Evaluating a classification method#

  • We have talked about the 0-1 loss:

\[\frac{1}{m}\sum_{i=1}^m \mathbf{1}(y_i \neq \hat y_i).\]
  • It is possible to make the wrong prediction for some classes more often than others. The 0-1 loss doesn’t tell you anything about this.

  • A much more informative summary of the error is a confusion matrix:

Table 4.6

Fig. 20 Confusion matrix for a 2 class problem#


Confusion matrix for Default example#

library(MASS) # where the `lda` function lives
library(ISLR) # where `Default` lives
lda.fit = predict(lda(default ~ balance + student, data=Default))
table(lda.fit$class, Default$default)
  1. The error rate among people who do not default (false positive rate) is very low.

  2. However, the rate of false negatives is 76%.

  3. It is possible that false negatives are a bigger source of concern!

  4. One possible solution: Change the threshold


Changing decision rule#

new.class = rep("No", length(Default$default))
new.class[lda.fit$posterior[,"Yes"] > 0.2] = "Yes"
table(new.class, Default$default)
  • Predicted Yes if \(P(\mathtt{default}=\text{yes} | X) > \color{Red}{0.2}\).

  • Changing the threshold to 0.2 makes it easier to classify to Yes.

  • Note that the rate of false positives became higher! That is the price to pay for fewer false negatives.


Let’s visualize the dependence of the error on the threshold:

Fig 4.7

Fig. 21 Error rates for LDA classifier on Default dataset.#

\(-- -- --\) False negative rate (error for defaulting customers), \(\cdot\cdot\cdot\) False positive rate (error for non-defaulting customers), \(--------\) Overall error rate.


The ROC curve#

Fig 4.8

Fig. 22 ROC curve for LDA classifier on Default dataset.#


  • Displays the performance of the method for any choice of threshold.

  • The area under the curve (AUC) measures the quality of the classifier:

    1. 0.5 is the AUC for a random classifier

    2. The closer the AUC is to 1, the better.


Comparing classification methods through simulation#

  • Simulate data from several different known distributions with \(2\) predictors and a binary response variable.

  • Compare the test error (0-1 loss) for the following methods:

    1. KNN-1

    2. KNN-CV (“optimally tuned” KNN)

    3. Logistic regression

    4. Linear discriminant analysis (LDA)

    5. Quadratic discriminant analysis (QDA)


Scenario 1#

Scenario 1

Fig. 23 Instance for simulation scenario #1.#

  • \(X_1,X_2\) normal with identical variance.

  • No correlation in either class.


Scenario 2#

Scenario 2

Fig. 24 Instance for simulation scenario #2.#

  • \(X_1,X_2\) normal with identical variance.

  • Correlation is -0.5 in both classes.
+===+
• WORK TASK
From the text on evaluating a classification method, list every method whose test error (0-1 loss) is to be compared in the simulation.
+===+
O 3.912 11.043 15.053
O 8.225 1.641 15.28
O 6.157 0.226 15.402
Si 1.637 8.778 15.527
O 8.975 9.177 15.514
O 10.416 5.402 15.561
O 1.54 0.389 15.689
Si 8.268 7.716 15.779
O 11.54 8.679 15.889
Si 10.374 9.828 15.965
Si 6.911 1.375 16.256
Si 2.921 11.121 16.323
O 6.02 2.733 16.397
O 6.802 7.876 16.406
Si 4.631 3.584 16.51
O 2.466 9.588 16.669
O 4.813 5.163 16.755
O 9.107 6.987 16.983
Si 10.3 5.903 17.104
O 10.291 10.415 17.445
O 3.456 0.329 17.558
O 3.577 2.973 17.552
O 0.224 6.6 17.556
O 4.606 7.71 17.642
O 7.211 0.786 17.721
Si 6.112 8.323 17.787
Si 4.248 6.147 17.927
O 6.332 9.914 17.858
O 2.67 5.975 18.118
O 10.039 4.753 18.249
Si 3.118 1.688 18.402
O 1.541 1.69 18.702
Si 7.057 11.071 18.73
Si 1.263 6.388 18.777
Si 10.111 10.604 19.038
O 5.043 5.652 19.24
O 6.693 7.703 19.18
O 8.511 10.668 19.335
O 10.767 0.39 19.464
O 1.427 7.745 19.618
O 4.027 1.706 19.713
Si 10.749 4.415 19.71
O 0.691 5.22 19.734
O 10.812 9.375 19.829
Si 0.417 1.485 19.861
O 5.986 11.354 19.901
O 11.063 2.861 19.969
Si 6.192 6.436 20.057
O 7.44 5.47 20.34
Si 0.779 8.939 20.468
O 1.851 10.165 20.452
Si 4.863 0.765 20.719
O 9.843 4.871 20.973
O 1.216 1.033 21.22
O 5.89 1.695 21.533
O 5.494 6.82 21.48
Si 8.367 5.015 21.584
Si 2.222 11.261 21.604
O 3.832 11.551 21.594
O 5.249 4.183 21.963
O 0.558 8.504 22.019
O 7.78 3.594 22.167
Si 6.278 2.999 22.378
Si 5.046 5.685 22.545
O 8.316 6.176 22.741
O 1.718 10.62 23.032
O 3.546 5.807 23.073
Si 0.75 9.335 23.392
O 6.064 2.491 23.915
O 5.99 5.804 23.858
Si 7.378 6.578 24.016
O 10.777 9.799 23.953
O 10.116 0.694 24.315
O 1.686 4.706 24.343
O 7.101 8.143 24.27
O 11.236 2.979 24.398
Si 3.207 5.17 24.529
O 8.271 10.4 24.489
O 3.524 1.417 24.579
O 1.334 8.393 24.577
O 10.676 5.487 24.757
Si 9.8 10.757 24.786
Si 4.797 2.428 24.89
O 4.107 3.877 24.938
Si 0.318 4.357 25.046
Si 11.078 1.608 25.186
Si 7.265 9.403 25.283
O 8.107 6.006 25.362
O 1.111 1.068 25.674
O 3.45 6.223 25.68
O 5.93 10.189 25.708
Si 9.664 6.199 25.785
Si 2.747 1.088 25.964
O 10.123 7.71 26.009
Si 1.379 8.215 26.174
O 5.199 1.822 26.368
O 9.961 10.768 26.413

A reaction's end (H2Hf50O177Si39, charge +2), relaxed in r2SCAN:
268
Lattice="11.4649 0 0 0.1224 11.5557 0 0 0 26.6217" pbc="T T T"
O 0.528 4.083 0.041
O 10.478 1.84 0.094
O 2.878 8.643 0.081
O 7.931 8.847 0.112
O 3.434 11.319 0.089
O 1.175 6.735 0.202
O 6.119 4.159 0.3
O 2.771 2.293 0.51
O 9.64 5.295 0.541
O 0.584 9.31 0.497
O 7.44 0.253 0.624
O 5.464 7.003 0.748
Hf 5.668 11.4 0.655
Hf 3.55 6.778 0.913
Hf 9.99 9.019 0.956
Hf 0.769 2.238 1.203
Hf 7.737 4.499 1.221
Hf 9.115 0.792 1.385
Hf 4.699 3.188 1.37
Hf 2.392 10.097 1.534
Hf 0.126 5.587 1.565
+===+
• WRITTEN SOLUTION
- KNN-1
- KNN-CV ("optimally tuned" KNN)
- Logistic regression
- Linear discriminant analysis (LDA)
- Quadratic discriminant analysis (QDA)